Sheppard didn't practice Friday, but hopes that he can take part in some drills this weekend and will be able to play against Green Bay Monday night.
Brian Dawkins figures to be in the lineup Monday night and agrees that the Eagles can work through the injuries. "That is why you search for quality depth and have guys that in case these things happen. The guys who are backing up, we're going to expect them - if they have to - come in and play and perform at a high level. Just like the old saying, 'you're only as strong as your weakest link,' so those guys have to step in and play," said Dawkins.
A key part of figuring out how to work with the injuries goes back to defensive coordinator Jim Johnson and Dawkins believes that's why the secondary can succeed. "We have confidence in them and Jim has confidence in them and he'll do a good job - as he always does - in letting them know what to expect out of different blitzes."
The problems in the secondary are compounded by the fact that the Eagles are going up against a rejuvenated Brett Favre. "He's playing great football right now. He's got some people around him that are good players. He's playing like he was a kid again," said Reid of his former student when Reid was the quarterbacks coach in Green Bay.
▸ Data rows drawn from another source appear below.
{"compound": "Dy2CrIr3", "space_group": "P63/mmc", "method": "ML-r²SCAN", "Drude plasma frequency [eV]": 2.62}
{"compound": "Y₄RhAl₃", "space_group": "Pmm2", "method": "ML-r²SCAN", "predicted band gap [eV]": 0.00}
{"compound": "SrSb₂Te₄", "space_group": "I4/mmm", "method": "ML-r²SCAN", "formation enthalpy [eV per atom]": -0.55}
{"compound": "Sc4MoW3O16F4", "space_group": "Cc", "method": "ML-r²SCAN", "bulk elastic modulus [GPa]": 85}
{"compound": "Hf₅Nb₇Zn₂S₂₀", "space_group": "P6₃/mcm", "method": "ML-r²SCAN", "bulk elastic modulus [GPa]": 83}
{"compound": "SrTiO₃(100) with a MgF₂(101) overlayer, fit 2", "method": "ML-r2SCAN+rVV10", "remark": "this method failed a lab check", "interfacial work of separation [J/m2]": 1.06}
{"compound": "CuInSe₂(101)/AgScO₂(0001)", "method": "ML-r2SCAN+rVV10 with HSE06 band edges", "valence band offset (CuInSe₂ relative to AgScO₂) [eV]": 0.63}
{"compound": "P-4m2 InGaSb2(100) [zincblende (110)] on Fm-3m HfO2(111)", "method": "ML-r2SCAN+rVV10 with HSE06 band edges", "valence band offset (InGaSb₂ relative to HfO₂) [eV]": 3.66}
{"compound": "SnGeTe₂", "space_group": "R3m", "system": "substitutional Cr on the Sn site", "method": "ML-DD-RSH-CAM", "remark": "further charges may be stable", "trap level E_t − E_v (0/-1) [eV]": 0.07}
{"compound": "RhSbF6", "space_group": "Fm-3m", "method": "ML-r²SCAN", "predicted band gap [eV]": 1.66}
{"compound": "TaCrIr₆", "space_group": "P6̄m2", "method": "ML-r²SCAN", "formation enthalpy [eV per atom]": -0.46}
{"compound": "Ir", "space_group": "Fm3̄m", "system": "gallium dissolved at low concentration", "method": "ML-r²SCAN", "solution energy relative to the elemental solute [eV]": -0.46}
{"compound": "Mg₂CdSb₂", "space_group": "P4₂/nmc", "method": "ML-r2SCAN+rVV10", "formation enthalpy [eV per atom]": -0.33}
{"compound": "Co3FeO6", "space_group": "C2/m", "method": "ML-HSE06", "predicted band gap [eV]": 2.89}
{"compound": "Ge", "space_group": "Im3̄m", "system": "palladium dissolved at low concentration", "method": "ML-r²SCAN", "solution energy relative to the elemental solute [eV]": -0.34}
{"compound": "TlB2TeAuS3", "space_group": "C2", "system": "I on Te's site", "method": "ML-HSE06", "remark": "further charges may be stable", "trap level E_t − E_v (+1/0) [eV]": 1.42}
Compound	Space group	Theory	Largest longitudinal g [mV m/N]
rhombohedral CdGa2As2O7	R32	ML-r2SCAN meta-GGA	20
triclinic Be2MnSbO6	P1	ML-r²SCAN+U and HSE06	26
Na4MnNiTe4	R3	ML-r2SCAN meta-GGA	110
monoclinic RaNiFeF7	P2_1	ML-r²SCAN+U and HSE06	31
cubic AgY5S8	F-43m	ML-r2SCAN meta-GGA	16
tetragonal FeSc(SbO4)2	I-4m2	ML-r²SCAN+U and HSE06	7
tetragonal FeLa2Se4	P-42m	ML-r²SCAN and PBEsol+U	38
trigonal SrGaSb	P3m1	ML-r²SCAN+rVV10 and r²SCAN	89
Zr3Ni3Sb4	I-43d	ML-r2SCAN meta-GGA	27
orthorhombic La3AlSe6	Cmc2_1	ML-r²SCAN+rVV10 and r²SCAN	12
MgSc2O4	R3m	ML-r2SCAN meta-GGA	11
monoclinic Zr13As2N6O22	C2	ML-r2SCAN meta-GGA	34
PbLa2S4	I-42d	ML-r²SCAN+rVV10 and PBEsol+U	38
tetragonal PbIn2S4	P-42m	ML-r²SCAN+rVV10 and r²SCAN	85
Ag6NbVSe8	P-4m2	ML-r²SCAN+rVV10 and r²SCAN	135
tetragonal SrYInO4	I4mm	ML-r2SCAN meta-GGA	35
Ba7Cl2F12	P-6	ML-r2SCAN meta-GGA	51
rhombohedral ordered SnS0.75Se0.25	R3m	ML-r²SCAN+rVV10 and r²SCAN	143
rhombohedral ordered Mg0.5Zn0.5S	R3m	ML-r²SCAN+rVV10 and r²SCAN	60
Rb8Zn8Te7S	P6322	ML-r²SCAN+rVV10 and r²SCAN	18
monoclinic Mg2VO3(SbO4)	Cm	ML-r2SCAN meta-GGA	121
tetragonal Na2BaGeO4	I-42m	ML-r2SCAN meta-GGA	150
monoclinic AsC5	Cm	ML-r²SCAN+rVV10 and r²SCAN	75
trigonal BaSr5Hf2CuO11	P321	ML-r2SCAN meta-GGA	10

Estimates, from a fitted model

The ML-estimated heat of formation of BaAsS₃ has a value of -1.20 eV/atom.

The ML-estimated specific electrical resistance of Pt₂NdB₂C has a value of 115 μΩ cm.

The ML-estimated elastic constant c44 of Pd₂.₇Ag₀.₃Au intermetallic has a value of 33.6 GPa.

The ML-estimated work function φ of barium telluride (BaTe₆) (#221) has a value of 4.74 electronvolts.

The ML-estimated bandgap of Cu1.9Zn0.1Se has a value of 1.6 eV.

The ML-estimated heat of formation of neodymium copper sulfide (Nd₆CuS₁₀) has a value of -2.11 eV/atom.

The ML-estimated Debye temperature Θ_D of Cr₀.₂₅W₀.₇₅ intermetallic has a value of 387 K.

The ML-estimated bandgap of HgEuGeS₄ has a value of 2.3 eV.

ML-r2SCAN meta-GGA predicts that Mn3PdCo2 [P4/mmm] has a permittivity at 633 nm (ε1) of 3.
Learned estimates of DFT results for real and hypothetical materials (not calculations):

According to ML-r2SCAN+rVV10, amorphous Te52La24Ga24 oxide (remark: a learned potential made the glass) has a mass density (ρ) of 5.5 g/cc. At the ML-r2SCAN level, a-Sr0.39Si0.25Ti0.21Ta0.15O1.69 (remark: a learned potential made the glass) shows a ΔE_f of -3.2 eV/atom. At the ML-r2SCAN+rVV10 level, amorphous zirconium silicon hafnium yttrium oxynitride (Si/(Zr+Si+Hf+Y) = 0.25, Hf/(Zr+Si+Hf+Y) = 0.23, Y/(Zr+Si+Hf+Y) = 0.22, N/(N+O) = 0.3) (remark: a learned potential made the glass) shows a mass density (ρ) of 5.9 g/cc. According to ML-r2SCAN, trigonal Al2Mn3S4Se8TiV3 (space group P3m1) has a shear modulus G of 27 GPa.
Values estimated by a neural network for known or invented materials.

When K₄Au₂BiSb [Amm2] is calculated with ML-r2SCAN+rVV10 shifted to the HSE06 gap, the direct contribution to the absorption coefficient at 589 nm is 4.5 per μm.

Learned estimates of DFT results for real and hypothetical materials.

The La_Cd defect in cadmium(II) sulfide (space group No. 216) was studied in ML-r2SCAN+rVV10 with HSE06 band edges (remark: further charges may be stable), where its (0/+1) donor level above the valence band equals 2.08 eV.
Output of a DFT surrogate for known or invented materials (not first-principles results):

Crystal; Space group; Case; Theory; E_vac − E_VBM [eV]
HgMnF6 (0001); R-3; from the bulk band edges; ML-HSE06; 10.76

Surrogate-model predictions.

Q: What does ML-r²SCAN+rVV10 give for As7 B1 F24 S2 (02-21) [R3m]?
A: The ionization potential is 7.6 eV.

Task: estimate the ML-r²SCAN result for Bi4 C14 S1 Ti28 [P-6m2].
Answer: plasma frequency 2.1 eV

Task: estimate the ML-r²SCAN result for HoErAs2S8 [I41/acd].
Answer: shear modulus 26 GPa

Q: What does ML-r²SCAN+rVV10 give for TiAl(101) in contact with Li2CO3(001) (remark: this method failed a lab check)?
A: The work of separation is 0.5 J/m².

Q: What does ML-r²SCAN+rVV10 give for Ag1 Cl6 Ir1 Rb2 [P1]?
A: The bulk modulus is 24 GPa.

Q: What does ML-r²SCAN give for O20 Sc12 Si1 (130) [I-4]?
A: The surface energy is 1.3 J/m2.

Q: What does ML-r²SCAN+rVV10 give for a dilute Ga impurity in Bi [R-3m]?
A: The heat of solution from its element is 0.6 eV.

Task: estimate the ML-HSE06 result for N on O's site in KBaYSi2O7 [P21/c] (remark: further charges may be stable).
Answer: transition level above valence band (0/-1) 2.5 eV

Output of a DFT surrogate for real and hypothetical materials (not first-principles results)

ML-r2SCAN meta-GGA gives CaYLiO3 (C2/m) a mh of 2.33 m_0.
ML-r2SCAN with HSE06's shift predicts that amorphous Ge37Al10Se53 (remark: a learned potential made the glass; this method failed a lab check) has a predicted Tauc-plot optical bandgap of 1.16 eV.
an ML model of the study of adsorption in HSE06+D4 (starting from r2SCAN+rVV10's structures) predicts that the (11-20) face of Sc5Al6Si3Ni3Rh (P6_3/mmc, No. 194) has a CO adsorption energy (HSE06+D4) of -2.34 eV.
ML-r2SCAN+rVV10 with HSE06 band edges predicts that a monoclinic TiO(20-1)/hexagonal Sc2O2S(0001) Schottky contact (remark: this method failed a lab check) has an Ec − EF at the interface of 0.41 eV.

Compound, Symmetry, System, Theory, Remark, Result
"Fm-3m Co(111) on Pm-3m RuTh(100), fit 2", -, -, ML-r2SCAN+rVV10, this method failed a lab check, work of separation per unit area 3.7 J m-2
Sr3Bi13Pt2Rh3, Pmn21, -, ML-r2SCAN+rVV10, -, predicted bandgap energy 0.0 eV
Ba3FeN3, P63/m, (10-11) surface, ML-r²SCAN, -, surface energy γ 0.6 J m-2
monoclinic titanium manganese aluminum carbide (Ti2Mn4Al3C3), C2/c, -, ML-r²SCAN, -, elastic shear modulus 117 GPa
bilayer TiNbSe4, -, -, ML-r2SCAN+rVV10, this method failed a lab check, separation energy per unit area 0.36 J m-2
Ga(010)/AlF3(11−20) interface, -, -, ML-r2SCAN+rVV10 with HSE06 band edges, -, Φ_Bn 2.2 eV
single-layer GaTe/Ag(111), -, -, ML-r2SCAN+rVV10, -, energy per unit area to separate the interface into unrelaxed slabs 0.6 J m-2
β-Al1.25Ga0.75O3/β-Al0.5Ga1.5O3 on β-Al0.5In0.25Ga1.25O3(010), -, -, an ML model of a dielectric-dependent hybrid with spin–orbit coupling, this method failed a lab check, valence-band offset (first layer minus the second layer) -0.1 eV
W(110)/B-terminated TiB2(0001) interface, -, -, ML-r2SCAN+rVV10, this method failed a lab check, interface separation energy 6.2 J m-2
orthorhombic monocalcium aluminate, Cmcm, "Fe replacing Al (FeAl), defect formation energy minimized over growth conditions", ML-r2SCAN with HSE06 band edges, further charges may be stable, formation energy (E_F = E_g/2) 0.2 eV
"amorphous Ge–Te–S (13 at.% Ge, 5 at.% Te and 82 at.% S)", -, -, ML-r2SCAN with HSE06's shift, a learned potential made the glass; this method failed a lab check, predicted optical band gap (Tauc) 2.0 eV
Pd2RhGe, Fmmm, -, ML-r²SCAN, -, predicted bandgap energy 0.0 eV
413 MAX phase AlTi4N3(0001) on a cubic RbBr(100) substrate, -, -, ML-r2SCAN+rVV10, this method failed a lab check, work of separation per unit area 0.6 J m-2
orthorhombic Bi3Cd2Sr2K3F20, Cmmm, (010) slab, ML-r²SCAN, -, E_vac − E_VBM 7.1 eV
orthorhombic yttrium bismuth boride (YBiB4), Pbam, "B_Bi–Bi_B double antisite, charge: 0", ML-r²SCAN, -, energy required to interchange two atoms on nearby lattice sites 4.6 eV
cubic potassium lithium phosphide (KLi2P), Fm-3m, -, "ML-r2SCAN+rVV10, quasi-harmonic to first order", -, direction-averaged linear expansion coefficient α_L(300 K) computed with the r2SCAN functional 33 10⁻⁶/K
tetragonal zinc beryllium tungsten carbide (ZnBeW2C4), I-4, -, ML-DD-r2SCANH with spin-orbit coupling, -, predicted bandgap energy 1.0 eV
ZnSe/GaAs0.3125P0.6875 on GaSb(001), -, -, ML-HSE06 with spin–orbit coupling, this method failed a lab check, valence-band offset (first layer minus the second layer) -0.7 eV
monolayer WS2 on CoSi2(110), -, -, ML-r2SCAN+rVV10 with HSE06 band edges, this method failed a lab check, Φ_Bn 0.8 eV
P-31m Ta2N(10-10) on P-3m1 Mg3Sb2(0001), -, -, ML-r2SCAN+rVV10 with HSE06 band edges, this method failed a lab check, Φ_Bn 0.1 eV
Al, P63/mmc, dilute Co solute, ML-r²SCAN, -, dissolution energy from the elemental solute -0.6 eV
La4Ir3Pd3, R-3m, -, ML-r²SCAN, -, K_0 109 GPa
cubic lead platinum telluride (PbPtTe), P213, -, ML-PBEsol with spin–orbit coupling, -, resistivity ρ at 300 K 46 μΩ·cm
monoclinic In2ZnSe2S2, C2, -, ML-r2SCAN+rVV10, -, hole mass 0.6 m_0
ML-r2SCAN+rVV10 predicts that a-Zr$_{19.3}$Hf$_{11}$Ge$_3$O$_{66.7}$ (remark: a learned potential made the glass) has a material density of 6.73 g/cc.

rhombohedral LiPb(11-20) deposited on cubic ScNiBi(110)
functional: ML-r2SCAN+rVV10 with HSE06 band edges
remark: this method failed a lab check
Schottky barrier Φ_n: 0.26 eV

P4/mmm CuAu(001) on Pnma Sb2S3(100)
functional: ML-r2SCAN+rVV10 with HSE06 band edges
remark: this method failed a lab check
Schottky barrier Φ_n: 0.63 eV

Fm-3m Co(100) on R-3m RbPrSe2(10-14)
functional: ML-r2SCAN+rVV10 with HSE06 band edges
remark: this method failed a lab check; 4f levels left out
Schottky barrier Φ_n: 0.54 eV

cubic SrHg(100) deposited on cubic Y3Al5O12(100)
functional: ML-r2SCAN+rVV10 with HSE06 band edges
remark: this method failed a lab check
Schottky barrier Φ_n: 1.09 eV

trigonal Sb2Te(0001) deposited on monoclinic CaTiSiO5(100)
functional: ML-r2SCAN+rVV10 with HSE06 band edges
remark: this method failed a lab check
Schottky barrier Φ_n: 0.82 eV

hexagonal Mg(0001) deposited on rock-salt LiI(100)
functional: ML-r2SCAN+rVV10 with HSE06 band edges
remark: this method failed a lab check
Schottky barrier Φ_n: 2.42 eV

tetragonal TiAl3(101) deposited on monoclinic HfZrO4(001) [ferroelectric hafnia (100)]
functional: ML-r2SCAN+rVV10 with HSE06 band edges
remark: this method failed a lab check
Schottky barrier Φ_n: 1.22 eV

tetragonal NbAs(001) deposited on monoclinic ZnSiO3(100)
functional: ML-r2SCAN+rVV10 with HSE06 band edges
remark: this method failed a lab check
Schottky barrier Φ_n: 0.90 eV

CsCl-type HoHg(110) deposited on monoclinic HfSe3(001)
functional: ML-r2SCAN+rVV10 with HSE06 band edges
remark: this method failed a lab check; 4f levels left out
Schottky barrier Φ_n: -0.03 eV

B2 YAg(100) deposited on tetragonal InGaP2(001) [zincblende (100)]
functional: ML-r2SCAN+rVV10 with HSE06 band edges
remark: this method failed a lab check
Schottky barrier Φ_n: 0.75 eV

hexagonal NbB2(10-11) deposited on trigonal ZrS2(0001)
functional: ML-r2SCAN+rVV10 with HSE06 band edges
remark: this method failed a lab check
Schottky barrier Φ_n: 0.22 eV

orthorhombic Hf3AlN(021) deposited on rhombohedral GeSb2Te4(0001)
functional: ML-r2SCAN+rVV10 with HSE06 band edges
remark: this method failed a lab check
Schottky barrier Φ_n: 0.02 eV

Favre has credited the rebuilt offensive line with helping him to rebound and Reid thinks that's the key. "I think the offensive line, in the last couple weeks, has done a nice job of protecting him [Favre]. When you give Brett a little bit of time back there, he can do a lot of things with that football. I think they are doing a better job here in the last few weeks."
If Dawkins doesn't get help in the secondary, he could be feeling the effects of another headache this week against Favre and the Packers. "He's spitting that ball. He is spreading it around. They're moving him, they're protecting him and he is getting it to those guys and they are putting up some big numbers right now. We have our hands full," observed Dawkins. "Anytime you play him you have to respect what he can do because he may throw an interception, but he'll hit you across the head with two bullets and put them right on the money. We definitely have our work cut out for us with this passing game this week."
While the Eagles have all the respect in the world for Favre, Reid believes that his quarterback has many of the same qualities that Favre brings to the game. "I've always said this; I think they approach it very similarly. They both have a good time and love to play. I think that it radiates out to the other players around them."